Activity:
Your answer should be every line from the records that contains "rhombohedral".

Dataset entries
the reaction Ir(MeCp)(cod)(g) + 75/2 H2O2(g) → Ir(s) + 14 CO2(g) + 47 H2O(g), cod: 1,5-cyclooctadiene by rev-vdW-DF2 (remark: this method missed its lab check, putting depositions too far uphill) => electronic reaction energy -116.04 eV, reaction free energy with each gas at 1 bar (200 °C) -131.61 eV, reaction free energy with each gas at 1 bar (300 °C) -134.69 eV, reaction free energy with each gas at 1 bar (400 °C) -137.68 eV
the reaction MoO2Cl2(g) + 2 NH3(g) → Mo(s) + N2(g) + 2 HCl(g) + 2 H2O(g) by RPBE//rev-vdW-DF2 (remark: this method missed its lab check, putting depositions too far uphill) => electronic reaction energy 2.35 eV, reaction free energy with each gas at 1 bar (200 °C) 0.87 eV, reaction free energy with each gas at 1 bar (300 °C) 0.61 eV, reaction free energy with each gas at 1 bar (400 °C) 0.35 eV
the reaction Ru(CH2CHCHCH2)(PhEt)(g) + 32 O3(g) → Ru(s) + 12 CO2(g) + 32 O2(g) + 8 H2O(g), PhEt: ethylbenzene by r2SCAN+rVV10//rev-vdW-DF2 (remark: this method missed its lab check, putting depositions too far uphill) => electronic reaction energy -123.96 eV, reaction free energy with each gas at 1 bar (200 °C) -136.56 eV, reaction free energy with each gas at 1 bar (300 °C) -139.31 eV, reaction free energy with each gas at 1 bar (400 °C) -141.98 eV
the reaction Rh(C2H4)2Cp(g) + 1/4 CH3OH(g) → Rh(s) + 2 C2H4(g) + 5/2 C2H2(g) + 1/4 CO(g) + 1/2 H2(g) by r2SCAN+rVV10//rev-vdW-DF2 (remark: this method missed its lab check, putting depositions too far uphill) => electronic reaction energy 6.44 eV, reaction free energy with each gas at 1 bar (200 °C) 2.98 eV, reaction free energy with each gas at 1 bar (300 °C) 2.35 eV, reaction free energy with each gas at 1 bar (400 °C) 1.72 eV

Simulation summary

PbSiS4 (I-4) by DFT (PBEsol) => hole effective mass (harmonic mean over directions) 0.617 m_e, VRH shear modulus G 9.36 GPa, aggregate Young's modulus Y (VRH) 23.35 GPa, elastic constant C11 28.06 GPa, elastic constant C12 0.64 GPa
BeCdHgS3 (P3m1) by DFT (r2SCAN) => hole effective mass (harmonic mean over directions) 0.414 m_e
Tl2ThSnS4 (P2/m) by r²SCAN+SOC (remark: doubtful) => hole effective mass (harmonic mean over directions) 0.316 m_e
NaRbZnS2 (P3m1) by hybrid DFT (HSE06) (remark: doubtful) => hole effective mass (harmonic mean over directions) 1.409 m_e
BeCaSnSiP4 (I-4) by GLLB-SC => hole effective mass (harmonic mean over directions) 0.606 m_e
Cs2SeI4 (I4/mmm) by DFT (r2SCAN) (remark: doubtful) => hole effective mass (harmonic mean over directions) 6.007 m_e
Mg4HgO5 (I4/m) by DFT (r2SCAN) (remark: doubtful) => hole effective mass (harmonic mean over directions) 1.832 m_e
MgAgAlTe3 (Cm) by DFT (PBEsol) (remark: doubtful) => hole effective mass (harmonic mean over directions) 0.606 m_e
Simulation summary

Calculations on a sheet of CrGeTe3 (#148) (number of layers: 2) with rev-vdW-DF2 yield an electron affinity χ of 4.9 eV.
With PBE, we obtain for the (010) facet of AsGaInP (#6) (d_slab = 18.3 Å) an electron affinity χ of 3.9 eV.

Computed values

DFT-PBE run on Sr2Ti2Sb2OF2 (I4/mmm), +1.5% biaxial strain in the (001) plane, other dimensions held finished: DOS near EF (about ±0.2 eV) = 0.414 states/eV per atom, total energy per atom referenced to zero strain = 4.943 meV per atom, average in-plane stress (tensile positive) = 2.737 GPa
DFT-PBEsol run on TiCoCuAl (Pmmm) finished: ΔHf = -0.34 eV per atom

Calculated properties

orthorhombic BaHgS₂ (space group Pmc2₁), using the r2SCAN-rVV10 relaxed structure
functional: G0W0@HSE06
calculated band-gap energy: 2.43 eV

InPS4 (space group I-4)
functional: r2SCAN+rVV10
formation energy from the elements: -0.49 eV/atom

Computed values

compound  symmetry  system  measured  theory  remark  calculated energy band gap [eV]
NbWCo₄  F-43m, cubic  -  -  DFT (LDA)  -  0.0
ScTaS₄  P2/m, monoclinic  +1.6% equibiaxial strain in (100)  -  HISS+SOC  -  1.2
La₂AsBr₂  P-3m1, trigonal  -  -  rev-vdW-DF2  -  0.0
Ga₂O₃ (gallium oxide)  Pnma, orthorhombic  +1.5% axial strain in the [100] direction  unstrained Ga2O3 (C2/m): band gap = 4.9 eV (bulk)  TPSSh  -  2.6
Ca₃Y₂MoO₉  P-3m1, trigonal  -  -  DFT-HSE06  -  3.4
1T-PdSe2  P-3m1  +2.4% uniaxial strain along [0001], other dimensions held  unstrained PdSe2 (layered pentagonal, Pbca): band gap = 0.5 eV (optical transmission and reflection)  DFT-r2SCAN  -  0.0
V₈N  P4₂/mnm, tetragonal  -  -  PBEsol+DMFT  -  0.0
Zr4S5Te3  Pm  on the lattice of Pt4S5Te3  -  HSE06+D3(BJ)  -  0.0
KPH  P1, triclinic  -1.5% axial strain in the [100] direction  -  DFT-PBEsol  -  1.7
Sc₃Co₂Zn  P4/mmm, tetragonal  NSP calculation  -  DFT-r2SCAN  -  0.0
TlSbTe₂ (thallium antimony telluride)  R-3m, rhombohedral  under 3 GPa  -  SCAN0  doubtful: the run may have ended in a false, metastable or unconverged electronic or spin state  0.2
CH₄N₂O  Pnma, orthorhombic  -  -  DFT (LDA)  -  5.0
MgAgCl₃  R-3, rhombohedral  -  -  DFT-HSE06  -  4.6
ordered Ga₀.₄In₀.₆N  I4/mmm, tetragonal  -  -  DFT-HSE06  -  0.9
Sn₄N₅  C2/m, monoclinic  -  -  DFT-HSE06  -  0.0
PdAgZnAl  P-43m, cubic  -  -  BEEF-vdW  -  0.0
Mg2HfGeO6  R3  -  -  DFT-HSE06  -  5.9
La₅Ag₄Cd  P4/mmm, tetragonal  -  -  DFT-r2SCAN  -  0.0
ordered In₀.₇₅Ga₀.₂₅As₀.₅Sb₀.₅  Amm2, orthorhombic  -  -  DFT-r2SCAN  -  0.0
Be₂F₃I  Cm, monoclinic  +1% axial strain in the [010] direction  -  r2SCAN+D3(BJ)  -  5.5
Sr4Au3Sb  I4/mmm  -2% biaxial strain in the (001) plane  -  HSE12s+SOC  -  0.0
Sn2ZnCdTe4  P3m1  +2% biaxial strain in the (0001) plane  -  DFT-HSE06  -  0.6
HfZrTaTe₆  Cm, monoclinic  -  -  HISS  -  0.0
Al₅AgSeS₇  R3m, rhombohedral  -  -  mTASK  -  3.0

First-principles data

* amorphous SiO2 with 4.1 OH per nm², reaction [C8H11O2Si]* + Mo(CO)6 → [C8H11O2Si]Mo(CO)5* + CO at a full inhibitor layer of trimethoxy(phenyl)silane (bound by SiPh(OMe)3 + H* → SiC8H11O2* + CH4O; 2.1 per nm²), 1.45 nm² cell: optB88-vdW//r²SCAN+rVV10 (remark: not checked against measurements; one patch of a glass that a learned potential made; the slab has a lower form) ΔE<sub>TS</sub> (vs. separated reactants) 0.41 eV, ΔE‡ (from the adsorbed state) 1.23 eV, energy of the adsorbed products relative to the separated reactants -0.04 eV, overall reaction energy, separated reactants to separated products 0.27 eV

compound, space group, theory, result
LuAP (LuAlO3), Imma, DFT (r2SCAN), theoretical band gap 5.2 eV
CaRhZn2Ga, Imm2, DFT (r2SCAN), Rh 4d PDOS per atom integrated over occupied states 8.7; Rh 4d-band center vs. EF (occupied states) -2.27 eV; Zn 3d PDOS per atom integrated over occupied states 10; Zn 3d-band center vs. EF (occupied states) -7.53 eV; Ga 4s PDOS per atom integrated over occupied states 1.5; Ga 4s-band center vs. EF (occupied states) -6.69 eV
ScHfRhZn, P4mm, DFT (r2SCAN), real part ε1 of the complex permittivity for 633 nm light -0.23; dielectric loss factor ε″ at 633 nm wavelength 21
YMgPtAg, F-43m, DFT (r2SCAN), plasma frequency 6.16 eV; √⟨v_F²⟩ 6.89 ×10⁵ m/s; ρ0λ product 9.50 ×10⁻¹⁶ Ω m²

Reply to the task:
TlSbTe₂ (thallium antimony telluride)  R-3m, rhombohedral  under 3 GPa  -  SCAN0  doubtful: the run may have ended in a false, metastable or unconverged electronic or spin state  0.2
MgAgCl₃  R-3, rhombohedral  -  -  DFT-HSE06  -  4.6
Al₅AgSeS₇  R3m, rhombohedral  -  -  mTASK  -  3.0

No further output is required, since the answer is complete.